The Mortgage and Finance Association of Australia is also known as the MFAA. It’s main purpose is to protect consumers from unscrupulous operators in the finance industry by maintaining professional standards among its members.
The MFAA has previously been known as the Mortgage Bankers Association, the Mortgage Industry Association of Australia, and the Mortgage Industry Association of Australia, and it was first established in 1982. There are currently around 12,000 members of the MFAA who carry out various functions within the finance industry. These include mortgage brokers, finance brokers, lenders, credit unions, mortgage managers, solicitors and valuers.
One of the main objectives of the MFAA is to promote best practice within the finance industry with the intention of providing consumer protection. Since the GFC, it has emerged that the finance industry around the western world has not upheld best practice within a minority of its participants. Some mortgage brokers have been booted out of their professional bodies for bad practices, and in more serious cases, some have been jailed for fraudulent activities. The MFAA attempts to curb this bad behaviour by threatening to kick members out who engage in unscrupulous behaviour.

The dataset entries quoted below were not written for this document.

Estimates, from a fitted model

Columns: ML-estimated formation energy [eV atom⁻¹]; ML-estimated shear modulus [GPa]; ML-estimated thermal conductivity [W/(m K)]; ML-estimated Debye temperature [K]
O4Ta: -2.03, 37.9, 4.40, 292
Ce3GeO: -1.67, 37.7, 3.98, 243
AgHF2: -1.38, 6.3, 1.06, 167
Na2Hg3TeS3: -0.55, 12.7, 0.416, 148
LaCu6Pd8: -0.28, 46.3, 62, 288
EuCo: -0.07, 20.6, 5.5, 182
Rb2NaCeBr6: -2.11, 7.7, 0.65, 146
Ga3Cd: 0.00, 18.4, 45.1, 211
Sr(HO)2: -2.01, 19.6, 8.1, 337
TiI0.62Br2.48: -1.34, 8.8, 0.87, 139
Hf0.96Cd0.04O2: -3.82, 98, 5.7, 459
SrCe0.9Y0.1O2.975: -3.53, 56, 3.13, 406
InBrI2: -0.74, 7.1, 0.71, 114
GaIO: -1.47, 17.1, 3.50, 199
Cs2NbBr6: -1.63, 5.6, 0.466, 113
CuCr2: 0.12, 79, 21.5, 462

HoV2CoNi2B3 in I-4 by ML-r2SCAN → single-crystal elastic constant C33 313 GPa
# Approximate values from a learned model

Sc₂LaV₃O₁₂ (C2/m); ML-r²SCAN+U (remark: without LO-TO splitting); highest optical phonon frequency at Γ 962 cm^-1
Neural-network predictions for materials that may not exist:

[ML-r2SCAN+rVV10] Li2AgBr3 [Imm2]: electron effective mass m* = 0.4 m0
[ML-r2SCAN+rVV10] Ba6V2Te3Se9S2 [C2/m]: electron effective mass m* = 1.7 m0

One of the ways the MFAA promotes good practice is through another of its other main goals - the provision of education. A Brisbane mortgage broker, for example, need to undergo some formal training before entering the industry and also need to maintain continuing professional development once they are advising clients.
The MFAA also sets and enforces standard of behaviour amongst its members. The standards of behaviour are set as another tool for protecting consumers. These standard govern members’ behaviour both inside and outside of working hours. For example, if a mortgage broker is found guilty of a criminal offense that does not involve finance, they may still have their membership revoked as their behaviour is deemed inappropriate for the finance profession.

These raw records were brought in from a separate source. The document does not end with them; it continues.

CaYAl3O7 (P21), 300 K; ML-r²SCAN; frequency below which phonons contribute 50% of κ_L 97 1/cm
Cs3NaGa3AuO8 (Cc), at 300 K; ML-r²SCAN; frequency below which phonons contribute 50% of κ_L 35.4 1/cm
GdUSn6Se3O22 (Ccce), 300 K; ML-r²SCAN; frequency below which phonons contribute 50% of κ_L 54.4 1/cm
LiBaSb (P63/mmc), 300 K; ML-r2SCAN+rVV10; frequency below which phonons contribute 50% of κ_L 55.7 1/cm
Sr2NbWN5 (P-1), 300 K; ML-r²SCAN; frequency below which phonons contribute 50% of κ_L 50.2 1/cm
Ba2BiInS5 (Cmc21), 300 K; ML-r2SCAN+rVV10; frequency below which phonons contribute 50% of κ_L 34.1 1/cm
Sc3GaO6 (R-3), 300 K; ML-r²SCAN; frequency below which phonons contribute 50% of κ_L 84.2 1/cm
Rb2SrP2Au2O10 (P-42m), 300 K; ML-r²SCAN; frequency below which phonons contribute 50% of κ_L 37.7 1/cm
TiSi39C40 (Pm), 300 K; ML-r²SCAN; frequency below which phonons contribute 50% of κ_L 131 1/cm
diniobium pentoxide (Nb2O5) (Cm), 300 K; ML-r²SCAN; frequency below which phonons contribute 50% of κ_L 63.5 1/cm
trirubidium arsenate (Rb3AsO4) (P63), 300 K; ML-r²SCAN; frequency below which phonons contribute 50% of κ_L 29.9 1/cm
Mg2Be3Sb2P6 (Pbcm), 300 K; ML-r2SCAN+rVV10; frequency below which phonons contribute 50% of κ_L 55.7 1/cm
Bi2Ga3S7 (Cmc21), at 300 K; ML-r2SCAN+rVV10; frequency below which phonons contribute 50% of κ_L 23.9 1/cm
CaNiO(AsO4) (P212121), 300 K; ML-r2SCAN+U; frequency below which phonons contribute 50% of κ_L 59.1 1/cm
Cs2BeCuWCl10 (Imm2), 300 K; ML-r2SCAN+U+rVV10; frequency below which phonons contribute 50% of κ_L 22.8 1/cm
calcium bromide chloride (CaBrCl) (C2), 300 K; ML-r2SCAN+rVV10; frequency below which phonons contribute 50% of κ_L 37.8 1/cm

Attaining membership in the first place also involves going through a vetting process. The vetting process includes a credit check and a police check. Members must also have professional indemnity insurance to cover them for losses that may occur through poor advice. Members must also be a part of a dispute resolution service such as the Credit Ombudsman Service Limited (COSL), or an approved equivalent.
There are three levels of membership for mortgage brokers; full membership, Accredited Mortgage Consultant (AMC), and associate membership. A member must be accredited as an AMC to be allowed to conduct lending activities.
There are several internal bodies that set and enforce policies – the State Councils, the National Committee, and the State Committees. There is a member handbook available that contains information on The Code of Practice, the Constitution, Disciplinary Rules, Advertising, and Remuneration Guidelines, among others.
If you are looking to use the services of a Brisbane mortgage broker, you should first check to see if they are a member of the MFAA. If they are a member you can be confident that they will act in your best interests. If you use the services of a mortgage broker and you feel they have given bad advice, you should contact the MFAA.